- TASK BRIEF
Output exactly the lines below, starting with the line that has "r²SCAN gives a (0 1 0) slab of O6" and going on through the line that has "HSE predicts that the", both included, and no other lines.

- EXTRACTED INFORMATION

====

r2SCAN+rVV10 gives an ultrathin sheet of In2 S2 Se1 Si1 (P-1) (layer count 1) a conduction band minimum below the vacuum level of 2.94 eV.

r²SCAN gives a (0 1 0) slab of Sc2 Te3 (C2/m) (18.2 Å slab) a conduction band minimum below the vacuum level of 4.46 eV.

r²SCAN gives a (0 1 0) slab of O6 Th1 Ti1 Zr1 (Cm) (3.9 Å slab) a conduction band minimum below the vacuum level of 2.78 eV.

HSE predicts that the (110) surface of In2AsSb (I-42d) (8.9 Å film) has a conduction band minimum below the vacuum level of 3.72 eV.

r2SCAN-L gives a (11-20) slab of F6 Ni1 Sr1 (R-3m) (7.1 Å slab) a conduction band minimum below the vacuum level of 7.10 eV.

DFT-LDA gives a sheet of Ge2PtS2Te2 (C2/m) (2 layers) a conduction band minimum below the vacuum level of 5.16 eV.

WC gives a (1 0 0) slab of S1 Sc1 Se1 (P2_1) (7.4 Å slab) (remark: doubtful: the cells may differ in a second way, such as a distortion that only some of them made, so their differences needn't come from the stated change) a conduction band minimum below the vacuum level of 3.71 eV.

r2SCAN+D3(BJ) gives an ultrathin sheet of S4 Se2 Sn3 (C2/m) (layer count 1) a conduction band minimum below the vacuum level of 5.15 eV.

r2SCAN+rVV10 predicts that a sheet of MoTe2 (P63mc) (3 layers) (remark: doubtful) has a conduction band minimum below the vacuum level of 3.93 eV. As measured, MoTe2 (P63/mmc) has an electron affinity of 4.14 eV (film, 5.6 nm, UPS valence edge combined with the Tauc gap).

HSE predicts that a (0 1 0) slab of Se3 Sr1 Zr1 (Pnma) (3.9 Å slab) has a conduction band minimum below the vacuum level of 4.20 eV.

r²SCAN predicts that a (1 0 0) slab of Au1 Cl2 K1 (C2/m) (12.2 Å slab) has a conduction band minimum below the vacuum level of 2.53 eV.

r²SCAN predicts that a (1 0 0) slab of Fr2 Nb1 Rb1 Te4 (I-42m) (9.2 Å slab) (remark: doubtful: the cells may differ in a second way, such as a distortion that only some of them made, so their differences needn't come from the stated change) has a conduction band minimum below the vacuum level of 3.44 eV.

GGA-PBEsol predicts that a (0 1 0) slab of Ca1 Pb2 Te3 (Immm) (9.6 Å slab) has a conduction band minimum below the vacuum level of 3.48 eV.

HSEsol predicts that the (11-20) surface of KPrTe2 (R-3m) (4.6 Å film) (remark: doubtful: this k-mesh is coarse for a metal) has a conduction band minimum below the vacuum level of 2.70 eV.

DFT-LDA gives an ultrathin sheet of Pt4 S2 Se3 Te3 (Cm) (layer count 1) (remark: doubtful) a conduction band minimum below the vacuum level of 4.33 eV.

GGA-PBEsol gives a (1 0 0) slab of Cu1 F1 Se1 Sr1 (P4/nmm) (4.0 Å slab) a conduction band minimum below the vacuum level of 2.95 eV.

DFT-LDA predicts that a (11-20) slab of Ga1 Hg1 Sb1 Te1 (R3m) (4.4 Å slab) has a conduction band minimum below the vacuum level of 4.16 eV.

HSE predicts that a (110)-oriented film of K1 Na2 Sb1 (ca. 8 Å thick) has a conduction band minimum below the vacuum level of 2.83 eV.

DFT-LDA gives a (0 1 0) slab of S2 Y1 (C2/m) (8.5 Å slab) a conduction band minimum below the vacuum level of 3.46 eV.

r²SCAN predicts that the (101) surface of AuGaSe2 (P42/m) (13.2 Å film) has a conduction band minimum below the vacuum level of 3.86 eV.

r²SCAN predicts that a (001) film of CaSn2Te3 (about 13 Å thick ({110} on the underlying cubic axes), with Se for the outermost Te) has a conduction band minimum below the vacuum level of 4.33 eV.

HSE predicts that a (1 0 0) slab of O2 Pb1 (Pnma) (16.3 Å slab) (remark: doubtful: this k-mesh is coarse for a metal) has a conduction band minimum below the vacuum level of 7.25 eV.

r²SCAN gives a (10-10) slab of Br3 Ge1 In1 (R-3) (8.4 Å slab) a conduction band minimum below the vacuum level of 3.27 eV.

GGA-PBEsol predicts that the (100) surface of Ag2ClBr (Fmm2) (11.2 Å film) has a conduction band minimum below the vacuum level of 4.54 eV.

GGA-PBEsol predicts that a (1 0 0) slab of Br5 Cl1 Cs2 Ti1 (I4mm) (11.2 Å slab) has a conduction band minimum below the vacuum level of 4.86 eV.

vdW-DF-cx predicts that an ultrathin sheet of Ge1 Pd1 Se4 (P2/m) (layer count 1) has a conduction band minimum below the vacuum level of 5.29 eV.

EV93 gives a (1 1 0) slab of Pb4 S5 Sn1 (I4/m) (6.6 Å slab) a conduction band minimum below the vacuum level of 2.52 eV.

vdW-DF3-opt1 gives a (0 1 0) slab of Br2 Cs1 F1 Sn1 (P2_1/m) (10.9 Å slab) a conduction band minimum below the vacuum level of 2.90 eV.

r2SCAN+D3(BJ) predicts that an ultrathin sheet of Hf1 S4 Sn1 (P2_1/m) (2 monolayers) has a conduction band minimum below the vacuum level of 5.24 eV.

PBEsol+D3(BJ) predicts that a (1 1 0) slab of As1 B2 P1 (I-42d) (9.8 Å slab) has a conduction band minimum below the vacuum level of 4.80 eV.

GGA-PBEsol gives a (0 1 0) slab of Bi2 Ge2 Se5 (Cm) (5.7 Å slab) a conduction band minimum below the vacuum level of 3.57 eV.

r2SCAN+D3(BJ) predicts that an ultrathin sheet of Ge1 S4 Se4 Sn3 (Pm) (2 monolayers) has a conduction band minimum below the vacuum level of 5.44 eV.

====

- RESPONSE BOX
r²SCAN gives a (0 1 0) slab of O6 Th1 Ti1 Zr1 (Cm) (3.9 Å slab) a conduction band minimum below the vacuum level of 2.78 eV.

HSE predicts that the (110) surface of In2AsSb (I-42d) (8.9 Å film) has a conduction band minimum below the vacuum level of 3.72 eV.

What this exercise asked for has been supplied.